In 2011, we’ll see the first wave of attempts to create more rich TV subscription bundles that are available over the Internet. Expect Netflix to start paying for more recent and popular TV shows, and for Apple to potentially offer a low-priced ($25/month) TV subscription product with a collection of recent hit TV shows. But most major broadcasters and studios won’t bite or participate in a meaningful way, leaving consumers still feeling like these products don’t offer enough. The absence of a broad offering of live sports will be a major factor keeping cords from being cut.

At the same time, your existing cable subscription will start to offer a greater range of content over the Web, and likely top-tier cable companies such as Comcast / Xfinity will make their online video products available through open devices and apps, blurring the lines even further.

We’ll have to wait until 2012 when the scale of Connected TV adoption is large enough that online TV subscription providers will be willing to write big enough checks to get the best available programming.

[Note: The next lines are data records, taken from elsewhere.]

First-principles data

## InGaZnO4 (P2/m), Sn on Ga's site next to interstitial F, Ga and Zn ordered in rows, charge 0, atom: O with 1 Ga at 1.91 Å, 2 Zn at 2.04 to 2.05 Å and 1 Sn at 2.14 Å, 2.1 Å from the defect
HSE06 ΔSCF on r2SCAN geometries results
remark: such values missed their lab check
O 1s core-level shift relative to the same site in the perfect crystal: 0.43 eV
O 1s XPS chemical shift vs. the mean of all oxygen sites in the defect-free crystal: 0.49 eV

## OH-terminated amorphous Al2O3 (7.2 OH nm⁻²), O atom (bonded to H and C; donating an H bond to O) of intact adsorbed EtCOOH, coverage 0.90 per nm²
r2SCAN ΔSCF on r2SCAN+rVV10 geometries results
remark: not checked against measurements; one small patch, and a learned potential made the glass; the surface is metastable, as it has a lower form
core-level O 1s binding-energy shift (relative to O bonded to H and C in gaseous EtCOOH): -0.95 eV
initial-state part of the O 1s shift (relative to O bonded to H and C in gaseous EtCOOH): 0.35 eV
final-state (screening) part of the O 1s shift (relative to O bonded to H and C in gaseous EtCOOH): -1.30 eV

## amorphous In-Zn-O with In:Zn = 2:1, O atom (neighbours Zn at 2.04 Å (which has 5 O), In at 2.08 Å (5 O), In at 2.14 Å (6 O), Zn at 2.22 Å (5 O)), defect-free, quenched sample 1
r2SCAN ΔSCF results
remark: not checked against measurements; a learned potential made the glass
O 1s core-level binding energy shift relative to the O average in the defect-free film: -0.48 eV

## bilayer of a-Al2O3 on top of a-In3GaZn2O8, O atom (bonded to 3 Al at 1.77 to 1.84 Å; 4.7 Å into the amorphous Al2O3 from the interface) in a stack
HSE06 ΔSCF results
remark: atoms' shifts narrowly missed their lab check; one small model of the interface; includes this model's interface dipole
ΔEB(O 1s) referenced to the average line position inside the a-In3GaZn2O8 layer: 1.38 eV

## amorphous Ga-Zn-O with Ga:Zn = 1:5, O atom (neighbours Zn at 1.95 Å (which has 4 O), Zn at 1.97 Å (4 O), Zn at 1.97 Å (4 O), Zn at 2.00 Å (4 O)), defect-free, quenched sample 2
HSE06 ΔSCF on r2SCAN geometries results
remark: not checked against measurements; a learned potential made the glass
O 1s core-level binding energy shift relative to the O average in the defect-free film: -0.32 eV

## β-Ga2O3, point defect Na_{Ga}, charge -2, on the Ga site with 6 O at 1.94 to 2.07 Å, atom: O with 2 Ga at 1.78 Å and 1 Na at 2.11 Å, 2.1 Å from the defect
PBEsol ΔSCF on r2SCAN geometries results
remark: such values missed their lab check
O 1s core-level shift relative to the same site in the perfect crystal: -1.64 eV
O 1s XPS chemical shift vs. the mean of all oxygen sites in the defect-free crystal: -1.53 eV

## amorphous indium gallium zinc oxide with an atomic ratio of In:Ga:Zn = 4:1:1, O atom (neighbours Zn at 1.94 Å (which has 4 O), Zn at 1.95 Å (4 O), In at 2.02 Å (3 O); 2.99 Å from the defect) at an O vacancy holding one H (charge -1; as H on metal; the missing O was bonded to 3 In and 1 Ga; nearest metals In at 2.2 Å, In at 2.2 Å, Ga at 2.6 Å, In at 2.9 Å and In at 3.0 Å)
HSE06 ΔSCF on r2SCAN geometries results
remark: not checked against measurements; a learned potential made the glass; metals trap two of the electrons, and in HSE06 such forms are almost never as stable as charge +1; includes a lasting rearrangement of the glass; without the cell's charged background, about 0.2 eV higher per unit of positive charge
O 1s core-level binding energy shift relative to the O average in the defect-free film: -0.55 eV

## amorphous In-Ga-Zn oxide (In:Ga:Zn = 1:3:2), O atom (neighbours Ga at 1.85 Å (which has 4 O), Ga at 1.86 Å (4 O), In at 2.30 Å (6 O); 2.38 Å from the defect) at an O vacancy (charge 0; the missing O was bonded to 1 In and 3 Ga; nearest metals Ga at 1.4 Å, Ga at 1.5 Å, Ga at 2.4 Å, In at 2.4 Å and Ga at 3.2 Å)
LAK ΔSCF on r2SCAN geometries results
remark: not checked against measurements; a learned potential made the glass
O 1s core-level binding energy shift relative to the O average in the defect-free film: 0.68 eV

## monoclinic ZrO2 (P21/c), Cl on O's site next to Ge on Zr's site, charge +1, on the O site with 3 Zr at 2.05 to 2.16 Å, atom: O with 1 Ge at 1.83 Å and 3 Zr at 2.13 to 2.30 Å, 1.8 Å from the defect
HSE06 ΔSCF on r2SCAN geometries results
remark: such values missed their lab check
O 1s core-level shift relative to the same site in the perfect crystal: 0.97 eV
O 1s XPS chemical shift vs. the mean of all oxygen sites in the defect-free crystal: 1.22 eV

## bilayer of a-HfO2 on top of a-InGaZnO4, O atom (bonded to 1 H at 0.97 Å, 1 Zn at 2.03 Å and 2 In at 2.12 to 2.33 Å; bonded to the added H; 5.4 Å into the amorphous InGaZnO4 from the interface) at Al on Ga's site with added H (charge +1; 6.1 Å into the amorphous InGaZnO4 from the interface) in a stack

3. Facebook and Twitter will become larger sources of video traffic than Google search

In a recent jointly published study by Brighcove and TubeMogul, we reported that the fastest growing source of traffic to videos on publisher websites were social platforms Facebook and Twitter. This growth is accelerating and the role of these platforms as primary content discovery and viewing environments will reach a point by the end of the year that they will soon be as large and important as Google search.

Increasingly, online video publishers will treat Facebook.com as a Web publishing platform that is as important as their own Web domains. Facebook will welcome and embrace using its site as a media distribution end-point, offering rich tools and a business model that doesn’t require that it share in advertising revenue generated from impressions on its site. This will be highly attractive to publishers and we’ll see more and more VOD type applications launched concurrently on publisher sites and Facebook.com.

4. Video Ubiquity—Every Company is a Media Company

While a bit of a cliché, we’re seeing this happen at an accelerating pace. In 2011, if you are a professional institution, organization or business of any size, you will have an online video strategy. Video is becoming such a central part of how one communicates, markets, educates and informs online that every pro website will be publishing some form of online video.

It will first feel a lot like the brochureware era of the first generation Internet, with a lot of poorly-conceived and poorly-executed content. But a new era of Web video production businesses will emerge much as the Web development industry of the mid-90’s emerged, and organizations will start to iterate and experiment with how to best accomplish their online objectives using video.

5. Battle Over Video Delivery Standards Heats Up

Google’s recent announcement that they are acquiring Widevine adds fuel to what is already an important platform war over how video is consumed, secured and delivered both on PCs and increasingly on non-PC devices.

Several alternative stacks are emerging for encrypting / securing and then, in turn, delivering video in a high-quality and reliable manner to all platforms and devices. Apple offers Apple HTTP Streaming which both secures video and provides for adaptive delivery to both HTML5 and iOS Apps, but is proprietary to Apple’s devices and software.

Adobe offers its own DRM services and HTTP streaming standards, both of which are proprietary but are designed to work across client and device platforms that support the Flash runtime.

And now Google will get in the mix with Widevine’s technology, which also provides a method to encrypt and secure video files and deliver them to nearly any device or operating system using adaptive bitrate HTTP streaming. We should expect that, like with On2’s video codecs which were open-sourced as the WebM video standard, Google will open source and freely distribute the Widevine technology, as well as bundle it as a standard part of the infrastructure in Chrome, Chrome OS and Android browsers and operating systems.

It all adds up to more Web videos on more devices and points to a day when we won’t be able to tell the difference between the Web and TV.